+++ STUDY TEXT
Question

To measure the quantity of $MnC{l}_2$ dissolved in an aqueous solution, it was completely converted to $KMn{O}_4$ using the reaction, $MnC{l}_2+K_2{S}_2{O}_8+H_{2}O\to KMn{O}_4+H_{2}S{O}_4+HCl$ (equation not balanced).
Few drops of concentrated $HCl$ were added to this solution and gently warmed. Further, oxalic acid $\left(225g\right)$ was added in portions till the colour of the permanganate ion disappeared. The quantity of $MnC{l}_2$ (in mg) present in the initial solution is:
(Atomic weights in $gmo{l}^{-1}:Mn=55,Cl=35.5)$.

Answer 1

$\underset{amol}{MnC{l}_2}+K_2{S}_2{O}_8+H_{2}O\to KMn{O}_4+H_{2}S{O}_4+HCl$

${C_2{O}_4}^{2-}+{Mn{O}_4}^{-}\stackrel{H^{+}}{\to }C{O}_2+M{n}^{2+}$

$m_{eq}$ of ${C_2{O}_4}^{2-}=m_{eq}$ of ${Mn{O}_4}^{-}$

$2\times 225/90=a\times 5$

$\Rightarrow a=1$

$w=1\times [55+71]$

$=126mg$.
++++++
## WHAT TO DO
In the question on manganese chloride in an aqueous solution, which acid was added in portions until the color of the permanganate ion disappeared?
+++ DATA EXCERPT
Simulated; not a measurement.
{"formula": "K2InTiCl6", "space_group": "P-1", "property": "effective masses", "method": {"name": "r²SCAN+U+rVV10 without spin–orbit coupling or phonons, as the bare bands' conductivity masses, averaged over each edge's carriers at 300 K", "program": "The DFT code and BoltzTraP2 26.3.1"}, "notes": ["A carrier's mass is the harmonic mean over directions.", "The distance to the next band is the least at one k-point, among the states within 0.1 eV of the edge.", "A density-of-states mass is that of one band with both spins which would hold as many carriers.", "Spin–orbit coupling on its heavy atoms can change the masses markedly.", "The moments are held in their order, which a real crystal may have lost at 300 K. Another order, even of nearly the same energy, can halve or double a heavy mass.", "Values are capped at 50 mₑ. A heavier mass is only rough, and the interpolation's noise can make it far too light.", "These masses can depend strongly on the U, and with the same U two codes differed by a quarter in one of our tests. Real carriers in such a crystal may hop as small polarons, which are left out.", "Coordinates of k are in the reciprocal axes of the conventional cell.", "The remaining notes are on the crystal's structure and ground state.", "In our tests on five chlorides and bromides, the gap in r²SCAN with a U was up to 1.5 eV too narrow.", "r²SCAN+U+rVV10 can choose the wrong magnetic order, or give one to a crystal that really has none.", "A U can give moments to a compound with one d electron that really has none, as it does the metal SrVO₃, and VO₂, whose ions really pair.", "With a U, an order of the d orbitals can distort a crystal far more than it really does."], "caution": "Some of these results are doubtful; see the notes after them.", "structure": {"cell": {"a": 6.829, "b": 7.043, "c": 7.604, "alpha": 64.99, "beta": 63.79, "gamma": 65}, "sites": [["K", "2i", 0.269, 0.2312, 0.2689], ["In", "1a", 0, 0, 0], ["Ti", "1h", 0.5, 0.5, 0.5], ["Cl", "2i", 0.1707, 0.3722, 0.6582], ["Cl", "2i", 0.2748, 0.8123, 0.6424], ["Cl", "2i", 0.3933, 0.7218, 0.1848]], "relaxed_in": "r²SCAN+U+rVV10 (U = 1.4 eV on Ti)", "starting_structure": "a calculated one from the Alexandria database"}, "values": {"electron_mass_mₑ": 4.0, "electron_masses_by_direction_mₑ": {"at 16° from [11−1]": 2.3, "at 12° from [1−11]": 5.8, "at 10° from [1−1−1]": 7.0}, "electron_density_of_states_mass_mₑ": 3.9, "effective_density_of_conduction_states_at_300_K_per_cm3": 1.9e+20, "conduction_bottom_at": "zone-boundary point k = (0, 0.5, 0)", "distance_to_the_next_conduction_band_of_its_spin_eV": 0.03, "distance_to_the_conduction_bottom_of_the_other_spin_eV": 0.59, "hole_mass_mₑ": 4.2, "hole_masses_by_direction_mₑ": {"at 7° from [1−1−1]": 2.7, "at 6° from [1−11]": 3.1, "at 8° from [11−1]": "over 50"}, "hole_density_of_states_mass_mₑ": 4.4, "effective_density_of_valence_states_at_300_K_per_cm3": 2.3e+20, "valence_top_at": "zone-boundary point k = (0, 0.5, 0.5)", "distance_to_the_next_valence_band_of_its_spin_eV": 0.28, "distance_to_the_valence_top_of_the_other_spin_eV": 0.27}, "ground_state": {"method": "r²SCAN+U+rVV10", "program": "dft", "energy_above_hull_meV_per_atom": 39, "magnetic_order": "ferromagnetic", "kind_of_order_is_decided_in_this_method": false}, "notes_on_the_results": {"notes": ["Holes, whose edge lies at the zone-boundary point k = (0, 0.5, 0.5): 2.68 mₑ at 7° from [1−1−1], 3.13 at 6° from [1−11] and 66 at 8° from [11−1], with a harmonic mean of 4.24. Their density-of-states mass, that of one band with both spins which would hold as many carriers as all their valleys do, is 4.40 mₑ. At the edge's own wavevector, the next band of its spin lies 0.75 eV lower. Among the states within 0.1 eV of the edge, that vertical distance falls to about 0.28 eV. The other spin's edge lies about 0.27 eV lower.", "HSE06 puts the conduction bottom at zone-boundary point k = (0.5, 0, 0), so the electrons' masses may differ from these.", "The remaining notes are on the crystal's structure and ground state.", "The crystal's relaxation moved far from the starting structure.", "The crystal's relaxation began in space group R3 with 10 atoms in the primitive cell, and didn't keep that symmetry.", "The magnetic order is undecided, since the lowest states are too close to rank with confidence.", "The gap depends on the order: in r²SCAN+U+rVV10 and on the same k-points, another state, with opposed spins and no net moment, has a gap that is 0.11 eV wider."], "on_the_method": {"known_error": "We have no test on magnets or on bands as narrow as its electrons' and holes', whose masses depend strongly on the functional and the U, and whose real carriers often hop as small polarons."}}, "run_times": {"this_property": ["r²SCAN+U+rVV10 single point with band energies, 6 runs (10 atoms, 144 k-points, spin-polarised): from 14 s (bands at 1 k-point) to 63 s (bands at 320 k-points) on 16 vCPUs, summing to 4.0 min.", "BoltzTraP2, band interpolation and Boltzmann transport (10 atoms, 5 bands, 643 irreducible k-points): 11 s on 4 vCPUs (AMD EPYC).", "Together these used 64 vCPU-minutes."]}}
++++++
## REPLY TO THE TASK
Oxalic acid